Metastable nanostructures, kinetically trapped in local energy minima on complex free energy hypersurfaces, can offer unique properties. This is associated, for instance, with higher surface energies due to their less stable atomic configuration, which may improve molecular interaction, fostering surface-active processes such as heterogeneous catalysis and molecular sensing. Combustion-aerosol technology in the form of flame spray pyrolysis [1] was recently showcased as an effective synthetic means for targeted metastable material design, investigating the occurrence of high-temperature CoCu₂O₃ in the CuO – Co₃O₄ pseudo-binary system [2]. This novel phase features chemoresistive behavior and could accurately quantify down to a few tens of parts-per-billion (ppb) xylene under realistic 50% relative humidity (RH), at a moderate temperature of 200 °C. Importantly, responses towards xylene, as well as model pollutant CO, are unexpectedly fostered in humid backgrounds compared to dry conditions (Figure 1). In fact, detection capabilities of typical metal-oxide-based sensors deteriorate in humid air (e.g., SnO₂ in Figure 1d,e), that has been attributed to analyte/H₂O-competitive adsorption and poisoning of catalyst active sites by hydroxyl-related species.
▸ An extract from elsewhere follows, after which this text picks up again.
0.18], ["C", 0.1667, 0.3333, 0.18], ["C", 0.3333, 0.6667, 0.18], ["C", 0.3333, 0.1667, 0.18], ["C", 0.5, 0.5, 0.18], ["C", 0.6667, 0.8333, 0.18], ["C", 0.5, 1.0, 0.18], ["C", 0.6667, 0.3333, 0.18], ["C", 0.8333, 0.6667, 0.18], ["C", 0.8333, 0.1667, 0.18], ["Si", 1.0, 0.5, 0.2217], ["Si", 0.1667, 0.8333, 0.2217], ["Si", 0.0, 0.0, 0.2217], ["Si", 0.1667, 0.3333, 0.2217], ["Si", 0.3333, 0.6667, 0.2217], ["Si", 0.3333, 0.1667, 0.2217], ["Si", 0.5, 0.5, 0.2217], ["Si", 0.6667, 0.8333, 0.2217], ["Si", 0.5, 1.0, 0.2217], ["Si", 0.6667, 0.3333, 0.2217], ["Si", 0.8333, 0.6667, 0.2217], ["Si", 0.8333, 0.1667, 0.2217], ["C", 0.1667, 0.6667, 0.2356], ["C", 0.3333, 0.0, 0.2356], ["C", 0.1667, 0.1667, 0.2356], ["C", 0.3333, 0.5, 0.2356], ["C", 0.5, 0.8333, 0.2356], ["C", 0.5, 0.3333, 0.2356], ["C", 0.6667, 0.6667, 0.2356], ["C", 0.8333, 0.0, 0.2356], ["C", 0.6667, 0.1667, 0.2356], ["C", 0.8333, 0.5, 0.2356], ["C", 0.0, 0.8333, 0.2356], ["C", 0.0, 0.3333, 0.2356], ["H", 0.1667, 0.6667, 0.2591], ["H", 0.3333, 0.0, 0.2591], ["H", 0.1667, 0.1667, 0.2591], ["H", 0.3333, 0.5, 0.2591], ["H", 0.5, 0.8333, 0.2591], ["H", 0.5, 0.3333, 0.2591], ["H", 0.6667, 0.6667, 0.2591], ["H", 0.8333, 0.0, 0.2591], ["H", 0.6667, 0.1667, 0.2591], ["H", 0.8333, 0.5, 0.2591], ["H", 0.0, 0.8333, 0.2591], ["H", 0.0, 0.3333, 0.2591], ["Si", 0.8481, 0.4531, 0.942], ["Si", 0.6036, 0.8815, 0.8901], ["O", 0.6724, 0.3663, 0.6393], ["O", 0.1666, 0.8518, 0.6389], ["Si", 0.9923, 0.1645, 0.9515], ["O", 0.5151, 0.4979, 0.6377], ["O", 0.3593, 0.3495, 0.7563], ["O", 0.7189, 0.1418, 0.7375], ["Er", 0.5226, 0.1971, 0.9376], ["Si", 0.3458, 0.6709, 0.6763], ["Si", 0.8272, 0.1889, 0.9051], ["O", 0.4075, 0.3101, 0.8449], ["O", 0.5369, 0.2326, 0.7299], ["Er", 0.8558, 0.5878, 0.7583], ["Er", 0.5069, 0.0155, 0.7109], ["O", 0.9658, 0.1763, 0.9169], ["O", 0.6207, 0.2569, 0.8169], ["O", 0.9738, 0.8791, 0.8876], ["Si", 0.0527, 0.9111, 0.7157], ["O", 0.6737, 0.48, 0.8561], ["O", 0.2936, 0.3377, 0.6935], ["O", 0.6551, 0.8157, 0.9626], ["O", 0.1373, 0.3045, 0.964], ["O", 0.8945, 0.2154, 0.816], ["Er", 0.9259, 0.1078, 0.7296], ["O", 0.2379, 0.1071, 0.8038], ["O", 0.2409, 0.0321, 0.8603], ["O", 0.1851, 0.8472, 0.9039], ["O", 0.6765, 0.0372, 0.9075], ["O", 0.4823, 0.9955, 0.9617], ["O", 0.4959, 0.4892, 0.9637], ["O", 0.8806, 0.4436, 0.8333], ["Er", 0.8005, 0.7418, 0.8549], ["O", 0.1644, 0.3311, 0.6412], ["O", 0.3375, 0.6574, 0.9624], ["O", 0.5613, 0.8929, 0.7991], ["O", 0.9047, 0.9095, 0.7056], ["O", 0.7581, 0.3548, 0.7685], ["O", 0.3327, 0.7039, 0.8344], ["Er", 0.4793, 0.4947, 0.7198], ["O", 0.483, 0.6592, 0.689], ["Si", 0.7103, 0.2934, 0.7356], ["Er", 0.7152, 0.7805, 0.6775], ["Er", 0.0119, 0.1037, 0.8013], ["O", 0.3103, 0.1379, 0.6396], ["O", 0.8498, 0.1588, 0.966], ["O", 0.4623, 0.4955, 0.8862], ["Si", 0.9346, 0.328, 0.8432], ["O", 0.6571, 0.5361, 0.6863], ["O", 0.5132, 0.2728, 0.8963], ["O", 0.4501, 0.7787, 0.9064], ["Si", 0.505, 0.8017, 0.8297], ["O", 0.853, 0.2341, 0.8713], ["O", 0.6693, 0.9583, 0.6867], ["Er", 0.9797, 0.8044, 0.9337], ["O", 0.0334, 0.757, 0.7259], ["O", 0.7638, 0.5694, 0.8045], ["O", 0.6686, 0.1837, 0.6795], ["Er", 0.33, 0.1326, 0.7601], ["O", 0.582, 0.9175, 0.8564], ["Er", 0.6977, 0.7812, 0.7864], ["Si", 0.2563, 0.1577, 0.8383], ["O", 0.8207, 0.1604, 0.6394], ["O", 0.6905, 0.7939, 0.8925], ["O", 0.7968, 0.3031, 0.9228], ["O", 0.9811, 0.489, 0.9643], ["O", 0.0057, 0.258, 0.6905], ["O", 0.8, 0.6519, 0.6391], ["Si", 0.1175, 0.8801, 0.8748], ["O", 0.8298, 0.6762, 0.9659], ["O", 0.0227, 0.994, 0.6399], ["O", 0.8217, 0.0055, 0.7704], ["O", 0.9971, 0.0167, 0.9624], ["O", 0.2624, 0.4466, 0.7994], ["Si", 0.7196, 0.426, 0.8246], ["O", 0.1121, 0.0319, 0.742], ["O", 0.5669, 0.6871, 0.8292], ["O", 0.0708, 0.644, 0.7775], ["Er", 0.6999, 0.1318, 0.7901], ["O", 0.1697, 0.9816, 0.6881], ["Si", 0.1679, 0.9937, 0.6529], ["O", 0.6952, 0.3686, 0.9639], ["Er", 0.3128, 0.4726, 0.8437], ["O", 0.988, 0.5006, 0.6389], ["O", 0.83, 0.4288, 0.7162], ["O", 0.6833, 0.6459, 0.7486], ["Er", 0.1088, 0.6349, 0.8231], ["O", 0.1521, 0.8261, 0.9641], ["Er", 0.3142, 0.812, 0.9367], ["Si", 0.2448, 0.4066, 0.7652], ["O", 0.0804, 0.2674, 0.7603], ["O", 0.1004, 0.4488, 0.8491], ["Er", 0.2176, 0.7175, 0.7406], ["O", 0.8828, 0.5786, 0.9192], ["O", 0.1932, 0.5191, 0.6828], ["O", 0.3501, 0.1682, 0.9634], ["O", 0.3611, 0.9446, 0.7484], ["Er", 0.5259, 0.6454, 0.9328], ["Si", 0.6563, 0.5011, 0.6523], ["Si", 0.6729, 0.0586, 0.6591], ["O", 0.3503, 0.6863, 0.6405], ["Er", 0.8891, 0.3685, 0.6748], ["O", 0.1387, 0.2095, 0.8424], ["Si", 0.5155, 0.3873, 0.874], ["Si", 0.1719, 0.3544, 0.6773], ["O", 0.2956, 0.5511, 0.7447], ["O", 0.8721, 0.8834, 0.818], ["O", 0.5263, 1.0, 0.639], ["O", 0.0451, 0.7567, 0.8494], ["O", 0.339, 0.7956, 0.6957], ["O", 0.6813, 0.8513, 0.6372]]}, "definitions": "The barrier for holes is the channel's valence edge less the insulator's, and that for electrons is the insulator's conduction edge less the channel's. By our own rule, the glass's valence edge passes over one filled level for every 20 anions, which in oxides usually puts it 0.2 to 0.7 eV under the highest, and with nitrogen can put it further. Its conduction edge passes over up to as many empty levels that are spread over fewer than ten atoms.", "run_times": ["r²SCAN and HSE06 on the channel's crystal in our DFT code (8 atoms): 8 s on 16 vCPUs (Intel Xeon).", "melt, quench and vibrations of the glass with PET-MAD, 6 runs (110 atoms): 1,765 to 1,879 s each on 4 vCPUs (AMD EPYC).", "r²SCAN relaxation of the glass in our DFT code, 6 runs (110 atoms): 159 to 420 s each on 16 vCPUs (AMD EPYC, Intel Xeon).", "levels of the glass in our DFT code, once with HSE06 and twice with dielectric-dependent PBE0, 6 runs (110 atoms): 327 to 532 s each on 16 vCPUs (AMD EPYC, Intel Xeon).", "melt and quench of the insulator on the channel with PET-MAD, 10 runs (279 atoms): 1,216 to 1,776 s each on 16 vCPUs (AMD EPYC).", "r²SCAN relaxation of the stack in our DFT code, 10 runs (375 atoms): 235 to 571 s each on 16 vCPUs (AMD EPYC, Intel Xeon)."]}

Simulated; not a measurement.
{"formula": "La2Pd6Zn", "space_group": "P-3m1", "property": "electric field gradients and quadrupole couplings", "method": {"name": "r²SCAN", "program": "our DFT code", "known_error": "In our tests on 74 crystals, 83 quadrupole couplings of various elements lay typically 10% from the measured ones, and within 25% four times in five, though small ones can be far off."}, "notes": ["The gradients are for atoms at rest. Vzz is the tensor's principal value of largest size. A coupling is the size of eQVzz/h, for the isotope's tabulated quadrupole moment Q (Stone, IAEA, INDC(NDS)-0833, 2021).", "The gradient at Pd is what is left of large parts that cancel. In our repeats of gradients over 0.3 × 10²¹ V/m² that passed our other checks, our DFT code's and VASP's sizes differed by over a quarter at 3 of 36 sites of Pd and 12 of 55 of Pt."], "caution": "Some of these results are doubtful; see the notes after them.", "values": {"sites": {"La": {"Vzz_1e21_V_per_m2": -3.3, "asymmetry": 0.0, "Vzz_axis": "along c", "isotope": "139La", "quadrupole_coupling_size_MHz": 16.4, "highest_NQR_line_MHz": 3.52}, "Pd": {"Vzz_1e21_V_per_m2": -12.5, "asymmetry": 0.75, "isotope": "105Pd", "quadrupole_coupling_size_MHz": 199, "highest_NQR_line_MHz": 54.9}, "Zn": {"Vzz_1e21_V_per_m2": -5.32, "asymmetry": 0.0, "isotope": "67Zn", "quadrupole_coupling_size_MHz": 15.7, "highest_NQR_line_MHz": 4.71}}}, "structure": {"cell": {"a": 5.76, "c": 5.927}, "sites": [["La", "2d", "1/3", "2/3", 0.1935], ["Pd", "6i", 0.1717, 0.8283, 0.6888], ["Zn", "1a", 0, 0, 0]], "relaxed_in": "r²SCAN", "starting_structure": "a calculated one from the Alexandria database"}, "ground_state": {"method": "r²SCAN", "program": "our DFT code", "energy_above_hull_meV_per_atom": 19, "magnetic_order": "none"}, "notes_on_the_results": {"notes": ["At Pd and Zn, a coarser mesh of k-points may change the gradient by up to a quarter, or by 0.04 × 10²¹ V/m² where it is small."]}, "run_times": {"this_property": ["Our DFT code, r²SCAN single point with electric field gradients, 2 runs (9 atoms): 11 s (11×11×11 k-mesh) and 19 s (14×14×14 k-mesh) on 16 vCPUs (AMD EPYC)."]}}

Here, by a combination of in situ XPS (C 1s, O 1s, Co 2p, Cu LMM, Cu 2p), NAP-NEXAFS (O K-, Co L_2,3- and Cu L_2,3-edges), IR spectroscopy and electrophysical measurements, we identify the key role of adsorbed -OH groups in the molecular reception of xylene and CO. These promote electron transfer between C-/O-related species and the catalyst surface, with the synergistic operation of Co²⁺ and Cu²⁺ sites. Such improved redox chemistry results in enhanced kinetics as shown for the catalytic oxidation of air-quality-relevant 1 ppm xylene.

References

[1] Güntner, A.T.; Pineau, N. J. & Pratsinis, S.E., Prog. Energ. Combust. Sci. 2022, 90, 100992.
[2] D’Andria, M; Elias Abi-Ramia Silva, T.; Consogno, E.; Krumeich, F. & Güntner, A.T., Adv. Mater. 2024, 36, 2408888.

Figure 1 Caption: Resistance transients of metastable CoCu₂O₃ upon exposure to decreasing xylene concentrations at different relative humidities (RH) in the range of 0 – 90%.